We consider the following basic inference problem: there is an unknown high-dimensional vector $w \in \mathbb{R}^n$, and an algorithm is given access to labeled pairs $(x,y)$ where $x \in \mathbb{R}^n$ is a measurement and $y = w \cdot x + \mathrm{noise}$. What is the complexity of deciding whether the target vector $w$ is (approximately) $k$-sparse? The recovery analogue of this problem --- given the promise that $w$ is sparse, find or approximate the vector $w$ --- is the famous sparse recovery problem, with a rich body of work in signal processing, statistics, and computer science. We study the decision version of this problem (i.e.~deciding whether the unknown $w$ is $k$-sparse) from the vantage point of property testing. Our focus is on answering the following high-level question: when is it possible to efficiently test whether the unknown target vector $w$ is sparse versus far-from-sparse using a number of samples which is completely independent of the dimension $n$? We consider the natural setting in which $x$ is drawn from a i.i.d.~product distribution $\mathcal{D}$ over $\mathbb{R}^n$ and the $\mathrm{noise}$ process is independent of the input $x$. As our main result, we give a general algorithm which solves the above-described testing problem using a number of samples which is completely independent of the ambient dimension $n$, as long as $\mathcal{D}$ is not a Gaussian.
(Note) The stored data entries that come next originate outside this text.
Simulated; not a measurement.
{"formula": "KCuTe", "space_group": "P6_3/mmc", "property": "spin–orbit splittings at the band edges", "method": {"name": "r²SCAN with spin–orbit coupling", "program": "dft", "known_error": "In our tests on 11 semiconductors with no atom heavier than tellurium, r²SCAN's split-off energies were typically 5% under the measured ones (in Carrier and Wei, arXiv:cond-mat/0403409), while its gaps are usually too narrow, and its spin splittings have had only one test against measurement (Sakano et al., arXiv:1205.3005)."}, "notes": ["The bands, and so the gap, were made self-consistent with spin–orbit coupling, with no atom moved.", "The crystal has an inversion, which with time reversal keeps every level twofold, so no band's spins are split.", "The remaining notes are on the crystal's structure and ground state.", "r²SCAN+rVV10 puts Cu's and Ag's filled d levels too high, so such a compound's gap is typically 0.6 to 1.1 eV too narrow, and can close.", "With spin–orbit coupling a gap in r²SCAN+rVV10 is usually too narrow, so it needn't be nearer the real one than the gap without."], "structure": {"cell": {"a": 4.424, "c": 9.887}, "sites": [["K", "2a", 0, 0, 0], ["Cu", "2c", "1/3", "2/3", 0.25], ["Te", "2d", "1/3", "2/3", 0.75]], "relaxed_in": "r²SCAN+rVV10", "starting_structure": "a measured one from the Crystallography Open Database"}, "values": {"r²SCAN_gap_without_the_coupling_eV": 1.16, "r²SCAN_gap_with_the_coupling_eV": 1.04, "valence_top_at": "Γ", "conduction_bottom_at": "Γ", "valence_spin_splitting_meV": 0, "valence_spin_splitting_coefficient_α_eV_Å": 0, "conduction_spin_splitting_meV": 0, "conduction_spin_splitting_coefficient_α_eV_Å": 0}, "ground_state": {"method": "r²SCAN+rVV10", "program": "dft", "energy_above_hull_meV_per_atom": 2, "magnetic_order": "none"}, "notes_on_the_results": {"notes": ["Without the coupling, neither edge is a threefold level that lies clear of the other bands, so no split-off energy is given."]}, "run_times": {"this_property": ["r²SCAN single point, 2 runs (6 atoms): 4 s (75 k-points) and 8 s (324 k-points) on 4 vCPUs (AMD EPYC).", "r²SCAN single point with band energies, 2 runs (6 atoms, 75 k-points): 7 s (bands at 3 k-points) and 9 s (bands at 60 k-points) on 4 vCPUs (AMD EPYC).", "r²SCAN+SOC single point with band energies (6 atoms, 75 k-points, with a search for the band edges over many further k-points): 7 s on 16 vCPUs (AMD EPYC).", "Together these used 3.7 vCPU-minutes."]}}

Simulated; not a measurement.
{"formula": "BaPa4O10", "space_group": "I4/mmm", "property": "Bader charges", "method": {"name": "r²SCAN, with Bader's analysis of the density", "program": "our DFT code", "known_error": "In our tests on over 100 crystals, our DFT code's and VASP's mean charges of an element differed by 0.01 e in the median, and by about 0.3 e at most, in perchlorates, where our DFT code's match a calculation with all the electrons."}, "notes": ["Sites are numbered by element in the order of the structure's list, and are given only where an element's atoms differ by 0.05 e or more.", "A Bader charge is not an oxidation state: in a salt it's usually smaller, and in an alloy it also counts how the atoms share the space.", "Our own script averages the atoms' charges, and gives any maximum of the density on a bond between two like atoms of a non-metal or metalloid to those atoms.", "Electrons between the atoms, as in an electride, count as an atom's unless the density has a maximum there.", "The values leave out spin–orbit coupling.", "The remaining notes are on the crystal's structure and ground state.", "Few compounds of Pa have been made, so a missing competing phase is likelier than usual.", "A partly filled 5f shell has several states in r²SCAN, and a calculation can end in one that is up to 0.1 eV per atom above the lowest, with another gap and another ranking of the magnetic orders.", "r²SCAN can give a metal moments that are too large, or that the real one lacks, and can choose the wrong order."], "caution": "The crystal's structure or ground state is in some doubt; see the notes after the results.", "values": {"mean_charges_e": {"Ba": 1.54, "Pa": 2.85, "O": -1.29}, "charges_of_unlike_sites_e": {"Pa1": 2.79, "Pa2": 2.9, "O1": -1.32, "O2": -1.27, "O3": -1.3}, "mean_basin_volumes_Å3": {"Ba": 23.2, "Pa": 15.8, "O": 12.6}}, "structure": {"cell": {"a": 3.85, "c": 28.711}, "sites": [["Ba", "2a", 0, 0, 0], ["Pa", "4e", 0, 0, 0.2016], ["Pa", "4e", 0, 0, 0.3969], ["O", "4d", 0, 0.5, 0.25], ["O", "8g", 0, 0.5, 0.0654], ["O", "8g", 0, 0.5, 0.1566]], "relaxed_in": "r²SCAN", "starting_structure": "a calculated one from the Alexandria database"}, "ground_state": {"method": "r²SCAN", "program": "our DFT code", "energy_above_hull_meV_per_atom": 12, "magnetic_order": "ferromagnetic", "kind_of_order_is_decided_in_this_method": false}, "notes_on_the_results": {"notes": ["The remaining notes are on the crystal's structure and ground state.", "The ground state's moments on protactinium are the spins alone, without the orbital moments that spin–orbit coupling brings. The real moments on protactinium, and their order, may be quite different, or they may vanish.", "The magnetic order is undecided, since the lowest states are too close to rank with confidence.", "The ground state's Fermi level lies about 0.5 eV above a gap of about 2.3 eV, with 2 electrons between them for every 15 atoms. r²SCAN puts the filled 5f levels of protactinium too high and the empty ones too low, which can close a gap, and then makes its magnetic order unreliable. Such salts are usually insulators, so the real crystal may well have a gap.", "Spin–orbit coupling takes the ground state's density of states at the Fermi level from 0.30 to 0.53 per eV per atom. So large a change may come from a sharp peak, and is then unreliable.", "Spin–orbit coupling takes the ground state's largest spin moment from 0.52 to 0.35 μB."]}, "run_times": {"this_property": ["Our DFT code, r²SCAN single point with Bader charges (15 atoms, 400 k-points, spin-polarised): 32 s on 16 vCPUs (Intel Xeon)."]}}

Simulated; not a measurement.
{"formula": "Ta6WRu5", "space_group": "Immm", "property": "electric field gradients and quadrupole couplings", "method": {"name": "r²SCAN", "program": "dft", "known_error": "In our tests on 74 crystals, 83 quadrupole couplings of various elements lay typically 10% from the measured ones, and within 25% four times in five, though small ones can be far off."}, "notes": ["The gradients are for atoms at rest. Vzz is the tensor's principal value of largest size. A coupling is the size of eQVzz/h, for the isotope's tabulated quadrupole moment Q (Stone, IAEA, INDC(NDS)-0833, 2021). A site's number counts its element's sites in the structure's order.", "Spin–orbit coupling is left out, which can move the gradients at and beside Ta and W. In our tests it moved some heavy elements' by next to nothing, and Bi's in Bi₂Se₃ by over half.", "We haven't compared a gradient at W with measurement, so the known error doesn't cover it."], "caution": "Some of these results are doubtful; see the notes after them.", "values": {"sites": {"Ta1": {"Vzz_1e21_V_per_m2": -6.4, "asymmetry": 0.26, "isotope": "181Ta", "quadrupole_coupling_size_MHz": 491, "highest_NQR_line_MHz": 104}, "Ta2": {"Vzz_1e21_V_per_m2": -4.77, "asymmetry": 0.07, "isotope": "181Ta", "quadrupole_coupling_size_MHz": 366, "highest_NQR_line_MHz": 78.4}, "W": {"Vzz_1e21_V_per_m2": 1.87, "asymmetry": 0.84}, "Ru1": {"Vzz_1e21_V_per_m2": -2.42, "asymmetry": 0.5, "Vzz_axis": "along b", "isotope": "101Ru", "quadrupole_coupling_size_MHz": 26.9, "highest_NQR_line_MHz": 7.72}, "Ru2": {"Vzz_1e21_V_per_m2": 3.63, "asymmetry": 0.02, "Vzz_axis": "along b", "isotope": "101Ru", "quadrupole_coupling_size_MHz": 40.3, "highest_NQR_line_MHz": 12.1}, "Ru3": {"Vzz_1e21_V_per_m2": 1.92, "asymmetry": 0.1, "Vzz_axis": "along b", "isotope": "101Ru", "quadrupole_coupling_size_MHz": 21.3, "highest_NQR_line_MHz": 6.39}}}, "structure": {"cell": {"a": 4.416, "b": 6.49, "c": 13.293}, "sites": [["Ta", "4g", 0, 0.2458, 0], ["Ta", "8l", 0, 0.2529, 0.3341], ["W", "2b", 0, 0.5, 0.5], ["Ru", "2c", 0.5, 0.5, 0], ["Ru", "4i", 0, 0, 0.1744], ["Ru", "4j", 0.5, 0, 0.3373]], "relaxed_in": "r²SCAN", "starting_structure": "a calculated one from the Alexandria database"}, "ground_state": {"method": "r²SCAN", "program": "dft", "energy_above_hull_meV_per_atom": 48, "magnetic_order": "none"}, "notes_on_the_results": {"notes": ["By Löwdin's projections, Ru1's d orbitals hold 7.30 electrons, and dxy + dx²−y² − (dxz + dyz)/2 − dz² is 0.00, with z along the axis of Vzz; Ru2's d orbitals hold 7.32 electrons, and dxy + dx²−y² − (dxz + dyz)/2 − dz² is −0.05, with z along the axis of Vzz; Ru3's d orbitals hold 7.34 electrons, and dxy + dx²−y² − (dxz + dyz)/2 − dz² is −0.05, with z along the axis of Vzz. These counts move charge from anions to cations, so they compare only between sites with like neighbours, and to about 0.03 electron. A positive imbalance makes Vzz more positive, but uneven p orbitals, which aren't counted, often outweigh it.", "At Ta1, Ta2 and W, a coarser mesh of k-points may change the gradient by up to a quarter, or by 0.04 × 10²¹ V/m² where it is small.", "Where the asymmetry is near 1, Vzz's sign and axis say little."]}, "run_times": {"this_property": ["r²SCAN single point with electric field gradients, 2 runs (12 atoms): 15 s (960 k-points) and 15 s (480 k-points) on 16 vCPUs (AMD EPYC).", "r²SCAN single point (12 atoms, 480 k-points): 18 s on 16 vCPUs (AMD EPYC).", "Together these used 13 vCPU-minutes."]}}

In fact, our algorithm is fully noise tolerant, in the sense that for an arbitrary $w$, it approximately computes the distance of $w$ to the closest $k$-sparse vector. To complement this algorithmic result, we show that weakening any of our condition makes it information-theoretically impossible for any algorithm to solve the testing problem with fewer than essentially $\log n$ samples.